Aalo announced that its Critical Test Reactor (CTR) achieved criticality at 00:20 (local time) on 4 July.
Criticality is the point at which a nuclear reactor sustains a controlled, self-supporting chain reaction. Although the initial criticality was achieved with a full-scale core load, this was a zero-power criticality.
"Our CTR went from groundbreaking to a sustained chain reaction in less than eight months - one of the fastest reactor builds in 80 years - and our company has gone from founding to fission in less than three years," Aalo said. "The CTR includes a full-scale core, demonstrating the nuclear components of our 10 MWe reactors, which will be deployed in 50 MWe Aalo Pods to power AI data centres.
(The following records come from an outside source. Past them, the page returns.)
Relaxed structures from a DFT study of CHC(CH)N adsorbed on Si-terminated CoSi2(111) precovered with 16.1 Si per nm²

They can include metastable forms and reference structures, such as a clean host or a free molecule. Learned potentials proposed many of the starting structures, and made any amorphous part.

A slab (C3Co36H2NSi90), relaxed in rev-vdW-DF2 with the first 54 atoms held:
132
Lattice="11.3475 0 0 -5.6737 9.8272 0 0 0 30" pbc="T T F"
Si 0 2.184 6
Si 3.783 2.184 6
Si 7.565 2.184 6
Si -1.891 5.46 6
Si 1.891 5.46 6
Si 5.674 5.46 6
Si -3.782 8.735 6
Si 0 8.735 6
Si 3.783 8.735 6
Co 1.891 1.092 6.772
Co 5.674 1.092 6.772
Co 9.456 1.092 6.772
Co 0 4.368 6.772
Co 3.783 4.368 6.772
Co 7.565 4.368 6.772
Co -1.891 7.643 6.772
Co 1.891 7.643 6.772
Co 5.674 7.643 6.772
Si 0 0 7.544
Si 3.783 0 7.544
Si 7.565 0 7.544
Si -1.891 3.276 7.544
Si 1.891 3.276 7.544
Si 5.674 3.276 7.544
Si -3.783 6.552 7.544
Si 0 6.552 7.544
Si 3.783 6.552 7.544
Si 1.891 1.092 9.088
Si 5.674 1.092 9.088
Si 9.456 1.092 9.088
Si 0 4.368 9.088
Si 3.783 4.368 9.088
Si 7.565 4.368 9.088
Si -1.891 7.643 9.088
Si 1.891 7.643 9.088
Si 5.674 7.643 9.088
Co 0 0 9.861
Co 3.783 0 9.861
Co 7.565 0 9.861
Co -1.891 3.276 9.861
Co 1.891 3.276 9.861
Co 5.674 3.276 9.861
Co -3.783 6.552 9.861
Co 0 6.552 9.861
Co 3.783 6.552 9.861
Si 0 2.184 10.633
Si 3.783 2.184 10.633
Si 7.565 2.184 10.633
Si -1.891 5.46 10.633
Si 1.891 5.46 10.633
Si 5.674 5.46 10.633
Si -3.782 8.735 10.633
Si 0 8.735 10.633
Si 3.783 8.735 10.633
Si -1.872 3.259 12.184
Si 1.918 3.262 12.181
Si 5.694 3.261 12.186
Si -3.756 6.539 12.181
Si 0.034 6.545 12.184
Si 3.808 6.537 12.18
Si -5.65 9.812 12.18
Si -1.866 9.814 12.183
Si 1.917 9.808 12.184
Co 0.021 2.169 12.942
Co -1.862 5.451 12.937
Co 5.696 5.452 12.944
Co -3.763 8.723 12.945
Co 3.808 8.718 12.947
Co 3.805 2.17 12.953
Co 7.574 2.164 12.95
Co 1.92 5.446 12.952
Co 0.02 8.734 12.96
Si 1.906 1.084 13.71
Si 5.682 1.081 13.748
Si 9.473 1.079 13.696
Si 0.024 4.354 13.697
Si 3.799 4.354 13.716
Si 7.588 4.356 13.692
Si -1.871 7.639 13.711
Si 1.907 7.634 13.71
Si 5.689 7.639 13.721
Si 0.015 2.169 15.236
Si 3.777 2.159 15.25
Si 7.575 2.158 15.239
Si -1.841 5.449 15.22
Si 5.673 5.46 15.227
Si -3.767 8.749 15.234
Si 3.797 8.713 15.243
Si 1.919 5.447 15.251
Si 0.017 8.734 15.263
Co 9.463 1.066 16.028
Co 0.031 4.356 16.041
Co 7.601 4.38 16.035
Co 1.908 7.632 16.048
Co 1.898 1.082 16.067
Co 5.666 1.086 16.143
Co 3.821 4.349 16.077
Co -1.871 7.646 16.064
Co 5.703 7.638 16.096
Si -3.747 6.549 16.591
Si -1.852 3.254 16.736
Si 5.711 3.27 16.674
Si -0.001 0.018 16.802
Si 1.905 3.27 16.788
Si 0.017 6.538 16.773
Si 3.792 6.543 16.789
Si -1.913 9.813 16.819
Si 1.899 9.808 16.792
Si 7.49 4.077 18.248
Si 9.39 1.087 18.336
Si 1.842 1.098 18.392
Si -0.063 4.333 18.366
Si 3.745 4.353 18.389
Si -1.954 7.594 18.393
Si 1.854 7.595 18.383
Si 5.568 7.809 18.398
Si 5.6 0.903 18.481
N 6.927 5.343 19.263
Si 5.536 3.056 19.378
Si 9.387 3.198 19.392
Si 1.831 3.278 19.425
Si -0.064 6.512 19.407
Si 3.754 6.551 19.398
Si 1.889 9.747 19.45
Si 11.239 0.122 19.461
Si -2.013 9.742 19.469
Si -3.922 7.012 19.613
C 6.661 5.11 20.646
C 6.051 3.884 20.948
C 7.05 6.315 21.283
H 5.849 3.556 21.969
H 6.931 6.596 22.326

A slab (C3Co36H2NSi90), relaxed in rev-vdW-DF2 with the first 54 atoms held:
132
Lattice="11.3475 0 0 -5.6737 9.8272 0 0 0 30" pbc="T T F"
Si 0 2.184 6
Si 3.783 2.184 6
Si 7.565 2.184 6
Si -1.891 5.46 6
Si 1.891 5.46 6
Si 5.674 5.46 6
Si -3.782 8.735 6
Si 0 8.735 6
Si 3.783 8.735 6
Co 1.891 1.092 6.772
Co 5.674 1.092 6.772
Co 9.456 1.092 6.772
Co 0 4.368 6.772
Co 3.783 4.368 6.772
Co 7.565 4.368 6.772
Co -1.891 7.643 6.772
Co 1.891 7.643 6.772
Co 5.674 7.643 6.772
Si 0 0 7.544
Si 3.783 0 7.544
Si 7.565 0 7.544
Si -1.891 3.276 7.544
Si 1.891 3.276 7.544
Si 5.674 3.276 7.544
Si -3.783 6.552 7.544
Si 0 6.552 7.544
Si 3.783 6.552 7.544
Si 1.891 1.092 9.088
Si 5.674 1.092 9.088
Si 9.456 1.092 9.088
Si 0 4.368 9.088
Si 3.783 4.368 9.088
Si 7.565 4.368 9.088
Si -1.891 7.643 9.088
Si 1.891 7.643 9.088
Si 5.674 7.643 9.088
Co 0 0 9.861
Co 3.783 0 9.861
Co 7.565 0 9.861
Co -1.891 3.276 9.861
Co 1.891 3.276 9.861
Co 5.674 3.276 9.861
Co -3.783 6.552 9.861
Co 0 6.552 9.861
Co 3.783 6.552 9.861
Si 0 2.184 10.633
Si 3.783 2.184 10.633
Si 7.565 2.184 10.633
Si -1.891 5.46 10.633
Si 1.891 5.46 10.633
Si 5.674 5.46 10.633
Si -3.782 8.735 10.633
Si 0 8.735 10.633
Si 3.783 8.735 10.633
Si -1.866 3.271 12.178
Si 1.923 3.271 12.181
Si 5.677 3.276 12.185
Si -3.771 6.543 12.186
Si 0.016 6.537 12.18
Si 3.81 6.521 12.185
Si -5.648 9.807 12.176
Si -1.881 9.821 12.183
Si 1.905 9.815 12.175
Co 0.042 2.173 12.928
Co 7.571 2.191 12.924
Co 1.914 5.446 12.947
Co 0.013 8.727 12.941
Co 3.801 8.703 12.921
Co 3.788 2.18 12.973
Co -1.882 5.449 12.955
Co 5.691 5.448 12.995
Co -3.771 8.731 12.976
Si 9.467 1.077 13.614
Si 1.913 1.079 13.749
Si 5.681 1.086 13.695
Si 0.015 4.364 13.698
Si 7.576 4.365 13.747
Si -1.879 7.64 13.708
Si 1.902 7.631 13.698
Si 5.687 7.635 13.737
Si 3.796 4.364 13.758
Si 0.03 2.163 15.194
Si 7.539 2.189 15.197
Si -1.893 5.484 15.243
Si 1.91 5.46 15.241
Si 0.001 8.723 15.23
Si 3.777 8.692 15.199
Si 3.794 2.175 15.268
Si 5.702 5.457 15.304
Si -3.772 8.727 15.278
Co 9.451 1.06 15.899
Co 5.686 1.091 16.039
Co -0.007 4.347 16.051
Co 7.598 4.344 16.15
Co 3.786 4.361 16.146
Co -1.877 7.637 16.061
Co 1.891 7.622 16.054
Co 5.658 7.653 16.105
Co 1.884 1.087 16.178
Si 9.475 3.236 16.55
Si 11.33 0.006 16.685
Si 1.876 3.282 16.669
Si 1.877 9.801 16.698
Si 5.699 3.26 16.813
Si 0.001 6.538 16.771
Si -3.785 6.558 16.816
Si 3.779 6.575 16.817
Si -1.853 9.809 16.782
Si 9.311 1.127 18.087
Si 5.726 1.139 18.353
Si 0.134 4.39 18.356
Si 4.101 4.588 18.449
Si -1.811 7.701 18.385
Si 1.925 7.663 18.375
Si 2.174 1.286 18.451
Si 7.739 4.371 18.53
Si 5.685 7.889 18.507
Si 2.273 3.535 19.316
Si -3.743 6.675 19.347
Si 7.595 0.046 19.375
Si -1.644 3.096 19.38
Si 0.062 6.576 19.427
Si 3.947 0.04 19.451
Si 5.835 3.294 19.487
Si 3.86 6.722 19.495
N 0.867 1.153 19.641
Si 10.701 0.246 19.701
C 0.568 2.113 20.611
C -0.887 1.925 20.857
C 1.407 3.167 20.899
H 1.121 3.915 21.641
H 10.031 2.064 21.855

A slab (C3Co36H2NSi90), relaxed in rev-vdW-DF2 with the first 54 atoms held:
132
Lattice="11.3475 0 0 -5.6737 9.8272 0 0 0 30" pbc="T T F"
Si 0 2.184 6
Si 3.783 2.184 6
Si 7.565 2.184 6
Si -1.891 5.46 6
Si 1.891 5.46 6
Si 5.674 5.46 6
Si -3.782 8.735 6
Si 0 8.735 6
Si 3.783 8.735 6
Co 1.891 1.092 6.772
Co 5.674 1.092 6.772
Co 9.456 1.092 6.772
Co 0 4.368 6.772
Co 3.783 4.368 6.772
Co 7.565 4.368 6.772
Co -1.891 7.643 6.772
Co 1.891 7.643 6.772
Co 5.674 7.643 6.772
Si 0 0 7.544
Si 3.783 0 7.544
Si 7.565 0 7.544
Si -1.891 3.276 7.544
Si 1.891 3.276 7.544
Si 5.674 3.276 7.544
Si -3.783 6.552 7.544
Si 0 6.552 7.544
Si 3.783 6.552 7.544
Si 1.891 1.092 9.088
Si 5.674 1.092 9.088
Si 9.456 1.092 9.088
Si 0 4.368 9.088
Si 3.783 4.368 9.088
Si 7.565 4.368 9.088
Si -1.891 7.643 9.088
Si 1.891 7.643 9.088
Si 5.674 7.643 9.088
Co 0 0 9.861
Co 3.783 0 9.861
Co 7.565 0 9.861
Co -1.891 3.276 9.861
Co 1.891 3.276 9.861
Co 5.674 3.276 9.861
Co -3.783 6.552 9.861
Co 0 6.552 9.861
Co 3.783 6.552 9.861
Si 0 2.184 10.633
Si 3.783 2.184 10.633
Si 7.565 2.184 10.633
Si -1.891 5.46 10.633
Si 1.891 5.46 10.633
Si 5.674 5.46 10.633
Si -3.782 8.735 10.633
Si 0 8.735 10.633
Si 3.783 8.735 10.633
Si 3.799 0.003 12.18
Si -1.873 3.279 12.177
Si 1.909 3.274 12.178
Si 5.684 3.27 12.176
Si 0.038 6.516 12.185
Si 3.794 6.539 12.176
Si 7.561 6.533 12.187
Si -5.659 9.817 12.178
Si 1.896 9.807 12.178
Co 0.016 2.183 12.934
Co 7.582 2.179 12.924
Co -1.877 5.464 12.948
Co -3.76 8.728 12.938
Co 0.001 8.693 12.935
Co 3.786 8.726 12.94
Co 3.794 2.201 12.97
Co 1.934 5.436 13.001
Co 5.662 5.435 12.991
Si 5.688 1.065 13.647
Si 1.898 1.091 13.698
Si 9.476 1.084 13.69
Si 0.014 4.366 13.709
Si 7.583 4.363 13.698
Si -1.89 7.638 13.744
Si 1.9 7.633 13.723
Si 5.68 7.648 13.681
Si 3.787 4.356 13.803
Si 0.004 2.202 15.215
Si 7.609 2.156 15.187
Si -1.88 5.464 15.237
Si -0.01 8.677 15.227
Si 3.772 8.741 15.233
Si -3.772 8.761 15.222
Si 3.764 2.186 15.255
Si 1.932 5.443 15.314
Si 5.625 5.476 15.28
Co 5.687 1.009 15.944
Co 1.888 1.095 16.046
Co 9.463 1.103 16.046
Co 0.002 4.371 16.044
Co 5.675 7.669 16.003
Co 7.578 4.362 16.057
Co 1.888 7.636 16.08
Co -1.917 7.634 16.159
Co 3.779 4.322 16.386
Si 5.748 3.189 16.464
Si 7.53 6.543 16.631
Si -0.008 0.047 16.728
Si 7.58 0.009 16.719
Si -1.883 3.28 16.75
Si 3.779 0.015 16.752
Si 1.812 3.255 16.828
Si -0.003 6.546 16.784
Si 3.787 6.561 16.812
Si 5.651 1.114 18.246
Si 1.878 1.221 18.347
Si 7.613 4.618 18.347
Si 5.85 7.973 18.277
Si 9.407 1.235 18.365
Si -0.164 4.472 18.355
Si 1.776 7.867 18.4
Si -1.744 7.853 18.487
Si 4.956 3.321 18.632
Si 3.147 4.628 18.838
Si 3.859 7.203 19.215
N 6.081 4.485 19.267
Si -3.638 6.822 19.323
Si 3.789 0.222 19.449
Si 9.337 3.437 19.431
Si 7.494 0.231 19.455
Si -0.013 0.255 19.466
Si 0.049 6.631 19.504
Si 1.432 3.258 19.594
C 5.647 5.435 20.184
C 4.143 5.624 20.226
C 6.532 6.367 20.688
H 3.647 5.594 21.206
H 6.146 7.15 21.349

A slab (C3Co36H2NSi90), relaxed in rev-vdW-DF2 with the first 54 atoms held:
132
Lattice="11.3475 0 0 -5.6737 9.8272 0 0 0 30" pbc="T T F"
Si 0 2.184 6
Si 3.783 2.184 6
Si 7.565 2.184 6
Si -1.891 5.46 6
Si 1.891 5.46 6
Si 5.674 5.46 6
Si -3.782 8.735 6
Si 0 8.735 6
Si 3.783 8.735 6
Co 1.891 1.092 6.772
Co 5.674 1.092 6.772
Co 9.456 1.092 6.772
Co 0 4.368 6.772
Co 3.783 4.368 6.772
Co 7.565 4.368 6.772
Co -1.891 7.643 6.772
Co 1.891 7.643 6.772
Co 5.674 7.643 6.772
Si 0 0 7.544
Si 3.783 0 7.544
Si 7.565 0 7.544
Si -1.891 3.276 7.544
Si 1.891 3.276 7.544
Si 5.674 3.276 7.544
Si -3.783 6.552 7.544
Si 0 6.552 7.544
Si 3.783 6.552 7.544
Si 1.891 1.092 9.088
Si 5.674 1.092 9.088
Si 9.456 1.092 9.088
Si 0 4.368 9.088
Si 3.783 4.368 9.088
Si 7.565 4.368 9.088
Si -1.891 7.643 9.088
Si 1.891 7.643 9.088
Si 5.674 7.643 9.088
Co 0 0 9.861
Co 3.783 0 9.861
Co 7.565 0 9.861
Co -1.891 3.276 9.861
Co 1.891 3.276 9.861
Co 5.674 3.276 9.861
Co -3.783 6.552 9.861
Co 0 6.552 9.861
Co 3.783 6.552 9.861
Si 0 2.184 10.633
Si 3.783 2.184 10.633
Si 7.565 2.184 10.633
Si -1.891 5.46 10.633
Si 1.891 5.46 10.633
Si 5.674 5.46 10.633
Si -3.782 8.735 10.633
Si 0 8.735 10.633
Si 3.783 8.735 10.633
Si 0.026 0.021 12.186
Si -1.857 3.262 12.176
Si 1.897 3.269 12.176
Si 5.672 3.256 12.178
Si -3.75 6.543 12.181
Si 0.017 6.536 12.175
Si 3.766 6.531 12.184
Si -1.879 9.823 12.178
Si 1.913 9.81 12.175
Co 7.585 2.166 12.918
Co 5.673 5.454 12.903
Co 0.02 8.722 12.924
Co 3.805 8.726 12.927
Co 0.026 2.2 13.032
Co 3.771 2.171 12.975
Co -1.847 5.437 12.975
Co 1.87 5.438 13.004
Co -3.761 8.738 12.951
Si 7.562 4.363 13.632
Si 5.674 1.079 13.684
Si 9.469 1.075 13.698
Si 3.786 4.363 13.712
Si -1.871 7.64 13.69
Si 1.91 7.639 13.712
Si 5.692 7.636 13.679
Si 1.901 1.076 13.772
Si 0.016 4.359 13.813
Si 7.53 2.15 15.178
Si 5.65 5.461 15.177
Si -3.764 8.734 15.241
Si 0.02 8.735 15.203
Si 3.806 8.735 15.211
Si 0.05 2.191 15.336
Si 3.745 2.172 15.276
Si 1.865 5.438 15.319
Si -1.847 5.46 15.255
Co 7.51 4.373 15.933
Co 5.671 1.086 16.022
Co -1.865 7.637 16.027
Co 5.686 7.621 16.008
Co 9.448 1.065 16.056
Co 3.789 4.374 16.055
Co 1.91 7.664 16.052
Co 1.878 1.044 16.212
Si 9.372 3.243 16.462
Co 0.004 4.402 16.458
Si 7.547 0.011 16.738
Si 5.677 3.267 16.701
Si -3.752 6.534 16.673
Si 3.787 6.579 16.717
Si 0.044 6.658 16.822
Si -1.833 9.791 16.762
Si 5.661 9.769 16.808
Si 1.949 3.279 16.9
Si 7.593 4.433 18.249
Si 9.525 0.979 18.338
Si 5.734 1.159 18.331
Si 4.085 4.591 18.345
Si 5.861 7.531 18.288
Si -1.764 7.632 18.333
Si 2.073 7.852 18.373
Si 2.13 0.98 18.461
Si -1.487 3.977 18.6
Si 0.579 4.88 18.788
N -0.977 2.368 19.191
Si 2.667 3.091 19.333
Si 5.862 3.325 19.444
Si -3.63 6.55 19.402
Si 7.628 0.188 19.477
Si 3.932 6.706 19.477
Si 5.286 9.375 19.533
Si -1.66 9.749 19.459
Si 0.23 7.034 19.596
C 0.186 2.268 19.831
C 0.811 0.956 19.957
C 0.976 3.512 20.109
H 1.466 0.857 20.834
H 0.971 3.879 21.146

A slab (C3Co36H2NSi90), relaxed in rev-vdW-DF2 with the first 54 atoms held:
132
Lattice="11.3475 0 0 -5.6737 9.8272 0 0 0 30" pbc="T T F"
Si 0 2.184 6
Si 3.783 2.184 6
Si 7.565 2.184 6
Si -1.891 5.46 6
Si 1.891 5.46 6
Si 5.674 5.46 6
Si -3.782 8.735 6
Si 0 8.735 6
Si 3.783 8.735 6
Co 1.891 1.092 6.772
Co 5.674 1.092 6.772
Co 9.456 1.092 6.772
Co 0 4.368 6.772
Co 3.783 4.368 6.772
Co 7.565 4.368 6.772
Co -1.891 7.643 6.772
Co 1.891 7.643 6.772
Co 5.674 7.643 6.772
Si 0 0 7.544
Si 3.783 0 7.544
Si 7.565 0 7.544
Si -1.891 3.276 7.544
Si 1.891 3.276 7.544
Si 5.674 3.276 7.544
Si -3.783 6.552 7.544
Si 0 6.552 7.544
Si 3.783 6.552 7.544
Si 1.891 1.092 9.088
Si 5.674 1.092 9.088
Si 9.456 1.092 9.088
Si 0 4.368 9.088
Si 3.783 4.368 9.088
Si 7.565 4.368 9.088
Si -1.891 7.643 9.088
Si 1.891 7.643 9.088
Si 5.674 7.643 9.088
Co 0 0 9.861
Co 3.783 0 9.861
Co 7.565 0 9.861
Co -1.891 3.276 9.861
Co 1.891 3.276 9.861
Co 5.674 3.276 9.861
Co -3.783 6.552 9.861
Co 0 6.552 9.861
Co 3.783 6.552 9.861
Si 0 2.184 10.633
Si 3.783 2.184 10.633
Si 7.565 2.184 10.633
Si -1.891 5.46 10.633
Si 1.891 5.46 10.633
Si 5.674 5.46 10.633
Si -3.782 8.735 10.633
Si 0 8.735 10.633
Si 3.783 8.735 10.633
Si 1.921 3.245 12.184
Si -1.875 3.261 12.18
Si 5.687 3.266 12.185
Si -3.77 6.545 12.183
Si 0.015 6.539 12.175
Si 3.809 6.531 12.175
Si -5.641 9.821 12.182
Si -1.886 9.824 12.185
Si 1.918 9.821 12.179
Co 0.024 2.17 12.947
Co 1.91 5.427 12.92
Co -1.877 5.451 12.941
Co 0.008 8.741 12.926
Co 3.824 8.724 12.929
Co 3.802 2.169 12.992
Co 7.576 2.172 12.955
Co 5.687 5.455 12.975
Co -3.776 8.731 12.972
Si 1.904 7.627 13.62
Si 5.687 1.088 13.748
Si 9.473 1.087 13.699
Si 0.011 4.355 13.699
Si 3.797 4.358 13.73
Si 7.579 4.363 13.708
Si -1.883 7.637 13.695
Si 5.696 7.629 13.748
Si 1.906 1.087 13.758
Si 0.021 2.185 15.242
Si 7.567 2.207 15.244
Si -1.888 5.447 15.23
Si 1.889 5.415 15.199
Si -0.02 8.737 15.199
Si 3.814 8.712 15.196
Si 3.814 2.176 15.302
Si 5.685 5.451 15.277
Si -3.769 8.725 15.268
Co 1.894 7.606 15.907
Co -1.876 7.643 16.038
Co 1.898 1.085 16.145
Co 9.454 1.071 16.052
Co 0.002 4.346 16.055
Co 3.769 4.369 16.087
Co 7.582 4.36 16.06
Co 5.713 1.066 16.151
Co 5.669 7.637 16.175
Si 1.915 9.784 16.556
Si 11.336 0.004 16.666
Si -0.014 6.525 16.7
Si 3.773 6.547 16.695
Si 1.892 3.3 16.814
Si 5.671 3.283 16.813
Si 9.459 3.263 16.772
Si -3.743 6.534 16.78
Si -1.864 9.813 16.813
Si 1.734 7.684 18.095
Si 9.583 1.122 18.357
Si 0.029 4.394 18.376
Si 7.639 4.43 18.384
Si -1.853 7.696 18.352
Si 5.935 7.836 18.449
Si 5.839 1.101 18.529
Si 2.203 1.319 18.45
Si 3.795 4.63 18.494
Si 0.371 0.266 19.314
Si 5.703 3.41 19.344
Si -1.836 3.309 19.427
Si -3.636 6.599 19.448
Si 0.011 6.605 19.377
Si 2.127 9.659 19.383
Si 3.935 0.023 19.487
Si 1.97 3.462 19.49
N 4.625 7.719 19.64
Si 3.11 6.811 19.721
C 4.336 8.679 20.611
C 2.881 8.501 20.864
C 5.183 9.727 20.899
H 10.578 0.649 21.644
H 2.456 8.652 21.862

"Criticality has validated our supply chain, reactor physics, control systems, and fueling procedures at commercial scale. We are now expanding into a one-million-square-foot factory to apply assembly-line manufacturing to reactor production, which will open the door to mass-producing the Aalo Pod, our fully modular nuclear plant purpose-built for AI data centres."
The company said it has already begun work on its second nuclear reactor for Project Ascension, a commercial-scale system located on the Aalo-X Campus at INL. The plan is for the new reactor to produce 10 MWe of electricity and power an on-site data centre in 2027.
"The hardest problem in nuclear was never the physics, our country simply forgot how to build. The success of the Department of Energy Reactor Pilot Program is proof America can execute again," said Yasir Arafat, President and CTO, Aalo Atomics. "We are proud to play a major role in America's nuclear renaissance."
Welcoming the milestone, US Energy Secretary Chris Wright said: "Last month I toured the Aalo facility at Idaho National Laboratory and was impressed by the company's determination to successfully demonstrate their technology by the Fourth of July. President Trump asked for three advanced reactors to be authorised and achieve criticality by the 250th anniversary of our great country. I'm pleased to share that through the dedication and hard work of Aalo, INL and DOE, we have surpassed that ask and delivered four."
Antares Nuclear's Mark-0 reactor became the first to reach initial criticality in early June, closely followed by Valar Atomics' Ward 250 reactor. Deployable Energy's Unity demonstration reactor achieved criticality on 1 July.